The question on the ballot:

This text is quoted verbatim from the original source. Any inconsistencies are attributed to the original source.

MEASURE E: To protect excellent education in Los Altos elementary and Junior high schools; preserve core academic programs in reading, writing, math and science; retain highly qualified teachers; and provide books and classroom materials, shall Los Altos School District levy an annual education parcel tax of $193 per parcel for six years, with independent citizen oversight, no funds for administrators’ salaries, an exemption for senior citizens, and al funds used only for support of local elementary and junior high schools?

En Espanol

The question on the ballot:

This text is quoted verbatim from the original source. Any inconsistencies are attributed to the original source.

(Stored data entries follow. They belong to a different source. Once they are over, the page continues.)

H 1.933 1.705 14.992
H 0.843 3.103 15.015
O 4.519 10.71 14.953
O 7.123 10.499 15.136
C 4.602 4.228 15.343
O 8.703 4.667 15.318
O 7.12 6.818 15.372
O 0.096 7.802 15.399
C 1.378 2.387 15.642
H 8.025 4.098 15.722
H 3.705 4.734 15.711
O 11.04 0.828 15.844
O 11.623 5.266 15.811
O 6.993 2.846 16.087
H 2.124 2.937 16.224
H 9.402 8.705 16.227
H 10.003 10.358 16.369
Si 5.575 3.483 16.745
Si 7.565 10.29 16.743
Si 0.202 1.476 16.759
H 3.649 6.906 16.755
C 9.296 9.635 16.783
H 4.359 1.319 16.899
H 1.315 11.42 16.881
Zn 0.917 5.457 16.984
H 6.354 8.144 17.137
H 8.47 0.567 17.345
H 10.899 3.418 17.445
H 5.315 9.545 17.434
H 6.661 5.574 17.5
C 6.329 9.152 17.55
C 1.05 0.058 17.612
H 6.728 0.368 17.564
C 4.614 2.127 17.588
H 9.509 5.558 17.648
C 3.191 7.017 17.741
H 2.561 7.909 17.702
C 7.509 11.912 17.664
H 9.589 9.448 17.82
H 3.681 2.532 17.989
C 11.467 2.65 17.978
C 6.157 4.735 17.983
H 11.224 7.396 17.989
C 2.393 5.772 18.148
H 8.721 7.064 18.103
H 3.036 4.888 18.17
H 0.159 11.521 18.212
H 1.848 0.406 18.272
H 5.17 1.706 18.428
H 4 7.224 18.446
C 9.409 6.29 18.451
H 0.174 3.142 18.602
H 5.322 5.137 18.561
H 6.536 9.08 18.621
H 10.782 2.13 18.652
H 6.856 4.272 18.684
H 7.66 11.706 18.728
C 10.758 6.879 18.833
H 1.995 5.887 19.161
H 11.443 6.099 19.181
H 8.941 5.793 19.303
H 10.672 7.607 19.643

A slab (C11H40O60Si32Zn), relaxed in r2SCAN+rVV10 with the first 34 atoms held:
144
Lattice="12.0481 0 0 -0.1842 12.0409 0 0 0 27.5" pbc="T T F"
H 6.495 8.504 6
H 1.397 2.37 6.221
H 5.891 4.253 6.189
H 11.44 11.547 6.235
O 0.269 11.591 6.618
O 0.771 2.226 6.933
O 8.161 3.645 7.092
H 10.633 4.226 7.212
Si 6.606 3.958 7.436
Si 6.571 8.685 7.449
Si 0.771 0.764 7.654
O 7.192 10.182 7.743
H 2.94 4.14 7.884
Si 9.444 3.98 8.027
O 5.941 2.668 8.148
O 7.549 7.546 8.092
O 5.076 8.57 8.086
O 2.237 0.405 8.21
O 6.488 5.182 8.481
O 9.145 0.083 8.704
O 11.695 0.874 8.784
O 9.067 5.368 8.81
O 3.884 10.753 8.875
O 9.703 2.679 8.951
Si 7.654 6.183 8.968
Si 7.948 10.878 9
Si 3.326 0.06 9.347
Si 10.2 1.178 9.301
Si 4.285 9.267 9.312
O 8.806 9.659 9.647
O 2.968 8.441 9.835
O 6.863 11.426 10.101
O 5.329 9.28 10.562
O 2.308 11.819 10.685
Si 3.012 4.301 9.328
O 3.042 5.897 9.45
O 4.471 1.16 9.661
Si 5.356 2.515 9.657
O 4.37 3.737 9.992
O 1.791 3.623 10.153
O 7.297 6.458 10.517
Si 2.868 7.019 10.567
O 6.537 2.634 10.765
O 10.329 1.096 10.908
Si 9.215 9.478 11.209
O 1.423 6.784 11.26
O 10.694 10.026 11.479
O 11.732 3.265 11.56
O 4.147 7.032 11.58
Si 1.299 3.326 11.67
O 9.017 7.964 11.71
Si 7.112 11.466 11.718
O 9.032 3.177 11.759
Si 10.443 2.367 11.922
Si 7.681 7.076 11.949
Si 4.977 8.402 11.918
Si 7.591 2.455 11.977
Si 1.996 0.299 12.128
O 7.887 0.871 12.081
O 8.207 10.366 12.091
O 1.977 1.934 12.203
O 0.307 11.849 12.369
O 6.415 7.962 12.532
O 1.696 4.585 12.648
Si 1.165 6.134 12.727
Si 11.383 10.644 12.805
O 5.912 11.186 12.774
O 3.978 9.244 12.871
O 7.999 5.948 13.045
O 11.695 6.172 13.283
O 2.74 11.622 13.255
O 10.685 1.861 13.426
O 0.205 9.4 13.366
O 7.056 2.855 13.455
O 1.927 7.203 13.708
O 10.301 11.298 13.838
Si 3.345 10.277 13.948
Si 1.118 8.49 14.346
Si 5.926 11.291 14.418
Si 10.205 0.741 14.488
H 4.281 3.483 14.648
Si 8.356 6.084 14.634
O 6.084 0.815 14.797
O 8.662 1.122 14.836
Si 7.254 1.921 14.783
H 5.199 4.987 14.82
Si 11.264 6.498 14.849
O 9.721 6.949 14.779
H 6.678 7.527 14.848
O 2.257 9.504 14.879
H 1.915 1.724 14.981
H 0.816 3.114 15.025
O 4.516 10.713 14.952
O 7.117 10.494 15.138
O 8.694 4.692 15.34
C 4.608 4.244 15.362
O 7.119 6.847 15.369
O 0.094 7.805 15.396
C 1.362 2.397 15.643
H 8.02 4.11 15.729
H 3.711 4.747 15.737
O 11.036 0.817 15.848
O 11.612 5.273 15.808
O 6.997 2.847 16.088
H 2.111 2.947 16.222
H 9.293 8.604 16.297
H 9.965 10.231 16.408
Si 0.198 1.47 16.76
Si 5.59 3.497 16.756
H 3.653 6.898 16.824
C 9.223 9.55 16.832
Si 7.522 10.273 16.756
H 4.361 1.343 16.919
H 1.321 11.42 16.863
Zn 0.914 5.448 16.967
H 6.23 8.172 17.132
H 8.486 0.534 17.348
H 5.231 9.61 17.393
H 10.875 3.393 17.464
H 6.715 5.571 17.493
C 6.227 9.184 17.537
C 1.063 0.055 17.601
H 6.738 0.38 17.559
C 4.625 2.15 17.606
H 2.538 7.909 17.732
C 7.506 11.9 17.667
C 3.162 7.014 17.794
H 9.495 9.372 17.877
H 3.696 2.563 18.009
C 11.456 2.628 17.988
C 6.19 4.75 17.985
H 2.984 4.886 18.227
C 2.346 5.774 18.18
H 0.181 11.514 18.209
H 1.868 0.405 18.252
H 5.179 1.724 18.445
H 5.357 5.18 18.546
H 3.949 7.219 18.526
H 0.16 3.125 18.612
H 6.405 9.112 18.614
H 10.782 2.093 18.661
H 6.87 4.282 18.701
H 7.646 11.697 18.733
H 1.915 5.893 19.179

A slab (C9H36O60Si32), relaxed in r2SCAN+rVV10 with the first 34 atoms held:
137
Lattice="12.0481 0 0 -0.1842 12.0409 0 0 0 27.5" pbc="T T F"
H 6.495 8.504 6
H 1.397 2.37 6.221
H 5.891 4.253 6.189
H 11.44 11.547 6.235
O 0.269 11.591 6.618
O 0.771 2.226 6.933
O 8.161 3.645 7.092
H 10.633 4.226 7.212
Si 6.606 3.958 7.436
Si 6.571 8.685 7.449
Si 0.771 0.764 7.654
O 7.192 10.182 7.743
H 2.94 4.14 7.884
Si 9.444 3.98 8.027
O 5.941 2.668 8.148
O 7.549 7.546 8.092
O 5.076 8.57 8.086
O 2.237 0.405 8.21
O 6.488 5.182 8.481
O 9.145 0.083 8.704
O 11.695 0.874 8.784
O 9.067 5.368 8.81
O 3.884 10.753 8.875
O 9.703 2.679 8.951
Si 7.654 6.183 8.968
Si 7.948 10.878 9
Si 3.326 0.06 9.347
Si 10.2 1.178 9.301
Si 4.285 9.267 9.312
O 8.806 9.659 9.647
O 2.968 8.441 9.835
O 6.863 11.426 10.101
O 5.329 9.28 10.562
O 2.308 11.819 10.685
Si 3.018 4.302 9.329
O 3.038 5.897 9.459
O 4.474 1.161 9.663
Si 5.362 2.514 9.66
O 4.38 3.74 9.993
O 1.801 3.612 10.151
O 7.295 6.471 10.51
Si 2.86 7.022 10.574
O 6.553 2.639 10.766
O 10.33 1.084 10.906
Si 9.209 9.482 11.214
O 1.412 6.776 11.266
O 10.69 10.019 11.498
O 11.742 3.256 11.554
O 4.136 7.039 11.589
Si 1.312 3.319 11.669
O 9.017 7.966 11.716
Si 7.105 11.472 11.717
O 9.055 3.17 11.822
Si 10.472 2.337 11.922
Si 7.67 7.093 11.944
Si 4.976 8.406 11.925
Si 7.59 2.444 11.991
Si 1.996 0.29 12.132
O 7.909 0.87 12.072
O 8.192 10.364 12.09
O 1.975 1.926 12.205
O 0.306 11.835 12.366
O 6.412 7.961 12.523
O 1.707 4.58 12.644
Si 1.177 6.129 12.741
Si 11.381 10.638 12.823
O 5.885 11.242 12.755
O 3.987 9.257 12.876
O 8 5.924 12.992
O 11.717 6.129 13.34
O 2.734 11.617 13.26
O 10.714 1.857 13.434
O 0.189 9.396 13.409
O 7.065 2.867 13.464
O 1.933 7.215 13.7
H 9.305 3.851 13.769
O 10.299 11.306 13.844
Si 3.358 10.284 13.96
Si 1.129 8.485 14.369
Si 5.929 11.34 14.404
Si 10.217 0.743 14.509
Si 8.556 5.776 14.505
O 9.264 4.305 14.62
H 5.243 4.599 14.65
O 6.107 0.857 14.805
O 8.683 1.15 14.84
Si 7.28 1.969 14.834
Si 11.298 6.491 14.902
O 9.72 6.852 14.857
O 2.272 9.501 14.887
O 4.525 10.754 14.951
H 2.059 1.719 15.097
H 0.866 3.024 15.057
O 7.146 10.534 15.052
H 3.837 3.814 15.284
H 6.515 5.7 15.393
O 0.116 7.776 15.419
C 4.697 4.419 15.583
O 7.391 6.049 15.582
C 1.417 2.351 15.716
H 11.05 4.509 15.76
O 11.054 0.834 15.858
O 11.636 5.265 15.902
H 4.299 5.372 15.944
H 9.541 8.94 15.872
O 7.052 2.879 16.129
H 2.062 2.973 16.339
H 6.53 7.919 16.637
Si 7.548 10.169 16.639
H 9.998 10.506 16.551
H 1.314 11.237 16.622
C 9.327 9.653 16.667
Si 0.277 1.341 16.787
H 4.361 1.407 16.863
Si 5.706 3.504 16.887
H 5.358 9.152 17.139
C 6.399 8.829 17.222
H 8.141 0.466 17.416
C 0.954 11.869 17.437
C 4.655 2.146 17.611
H 9.566 9.169 17.618
H 6.267 12.037 17.649
C 7.298 11.683 17.699
H 11.14 3.267 17.827
H 6.952 5.397 17.905
H 2.005 0.103 18.044
H 3.744 2.582 18.032
H 0.288 11.265 18.058
C 11.619 2.351 18.18
C 6.3 4.6 18.262
H 6.593 8.584 18.269
H 5.173 1.633 18.423
H 10.872 1.774 18.73
H 7.508 11.433 18.743
H 5.451 5.057 18.778
H 0.353 2.643 18.884
H 6.852 4.009 18.996

A slab (C13H46O60Si32Zn), relaxed in r2SCAN+rVV10 with the first 34 atoms held:
152
Lattice="12.0481 0 0 -0.1842 12.0409 0 0 0 27.5" pbc="T T F"
H 6.495 8.504 6
H 1.397 2.37 6.221
H 5.891 4.253 6.189
H 11.44 11.547 6.235
O 0.269 11.591 6.618
O 0.771 2.226 6.933
O 8.161 3.645 7.092
H 10.633 4.226 7.212
Si 6.606 3.958 7.436
Si 6.571 8.685 7.449
Si 0.771 0.764 7.654
O 7.192 10.182 7.743
H 2.94 4.14 7.884
Si 9.444 3.98 8.027
O 5.941 2.668 8.148
O 7.549 7.546 8.092
O 5.076 8.57 8.086
O 2.237 0.405 8.21
O 6.488 5.182 8.481
O 9.145 0.083 8.704
O 11.695 0.874 8.784
O 9.067 5.368 8.81
O 3.884 10.753 8.875
O 9.703 2.679 8.951
Si 7.654 6.183 8.968
Si 7.948 10.878 9
Si 3.326 0.06 9.347
Si 10.2 1.178 9.301
Si 4.285 9.267 9.312
O 8.806 9.659 9.647
O 2.968 8.441 9.835
O 6.863 11.426 10.101
O 5.329 9.28 10.562
O 2.308 11.819 10.685
Si 3.018 4.306 9.327
O 3.051 5.901 9.456
O 4.475 1.16 9.663
Si 5.362 2.514 9.661
O 4.374 3.736 9.994
O 1.791 3.633 10.147
O 7.3 6.468 10.514
Si 2.863 7.022 10.572
O 6.552 2.651 10.767
O 10.327 1.075 10.904
Si 9.196 9.491 11.222
O 1.413 6.775 11.258
O 11.734 3.245 11.548
O 10.672 10.031 11.52
O 4.133 7.044 11.594
Si 1.303 3.321 11.661
O 9.011 7.972 11.725
Si 7.095 11.485 11.72
O 9.059 3.168 11.836
Si 10.471 2.321 11.925
Si 7.663 7.103 11.945
Si 4.972 8.411 11.926
O 7.919 0.878 12.043
Si 7.585 2.447 11.997
Si 1.993 0.292 12.126
O 8.17 10.365 12.099
O 1.979 1.929 12.181
O 0.298 11.847 12.35
O 6.408 7.967 12.525
O 1.675 4.577 12.65
Si 1.16 6.13 12.728
Si 11.398 10.64 12.831
O 5.871 11.299 12.762
O 3.996 9.267 12.882
O 7.98 5.943 13.014
O 11.687 6.171 13.304
O 2.712 11.607 13.257
O 10.722 1.831 13.431
O 0.229 9.396 13.381
O 7.069 2.87 13.47
H 9.303 3.784 13.692
O 1.927 7.193 13.703
O 10.363 11.29 13.91
Si 3.354 10.29 13.963
Si 1.139 8.477 14.36
Si 5.903 11.397 14.415
Si 10.202 0.737 14.52
H 1.224 1.697 14.506
O 9.395 4.29 14.512
Si 8.596 5.716 14.48
O 8.645 1.073 14.757
O 6.077 0.904 14.853
Si 7.287 1.981 14.863
Si 11.304 6.492 14.882
O 9.71 6.812 14.912
O 2.288 9.477 14.889
O 7.11 10.56 15.049
O 4.504 10.788 14.955
H 3.356 4.404 15.098
H 5.064 4.063 15.264
H 4.458 5.747 15.338
H 6.617 5.3 15.434
O 0.096 7.791 15.403
C 1.523 1.924 15.529
H 2.562 1.608 15.645
H 1.488 3.012 15.635
H 11.228 4.444 15.632
C 4.261 4.709 15.631
O 7.449 5.752 15.634
O 11.724 5.248 15.832
O 10.945 0.949 15.919
H 9.546 9.032 16.005
O 7.196 2.9 16.139
H 0.779 10.762 16.372
H 6.593 7.877 16.501
Si 7.454 10.185 16.643
H 9.88 10.654 16.619
Si 0.347 1.096 16.717
C 9.257 9.769 16.755
H 5.316 9.004 16.994
Zn 8.274 3.947 17.14
C 6.372 8.75 17.118
C 0.726 11.442 17.223
H 1.645 5.193 17.414
H 7.873 0.477 17.477
Si 4.044 4.56 17.494
H 4.732 2.189 17.559
H 9.243 6.865 17.595
H 6.021 11.964 17.645
H 2.978 2.305 17.744
H 9.487 9.351 17.739
H 1.724 11.481 17.666
C 7.066 11.655 17.725
H 5.95 6.123 17.834
H 2.647 6.59 17.787
C 3.925 2.765 18.021
H 11.913 3.189 17.954
C 2.517 5.522 17.985
H 0.047 11.002 17.956
H 10.438 4.703 18.12
C 0.027 2.143 18.22
H 6.534 8.469 18.162
H 6.33 4.489 18.355
C 9.394 4.844 18.407
C 5.551 5.267 18.383
C 9.092 6.337 18.538
H 11.194 1.789 18.761
H 8.06 6.52 18.842
H 7.255 11.398 18.771
H 0.875 2.111 18.908
H 2.285 5.408 19.046
H 4.03 2.679 19.106
H 9.743 6.805 19.284
H 9.272 4.338 19.37
C 5.295 5.659 19.84
H 4.578 6.48 19.902
H 6.209 5.981 20.344
H 4.884 4.825 20.417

MEASURE E: A fin de proteger la excelente educación en las escuelas primarias e intermedias de Los Altos; preservar los programas académicos principales en lectura, redacción, matemáticas y ciencias; retener a maestros altamente calificados; y proporcionar libros y materiales para las aulas, ¿Debe el Distrito Escolar de Los Altos gravar un impuesto anual a la parcela para educación de $193 por parcela durante seis años, con supervisión ciudadana independiente, sin fondos para salarios de administradores, con una exención para los ciudadanos de la tercera edad, y que todos los fondos se utilicen únicamente para apoyar a las escuelas primarias e intermedias locales?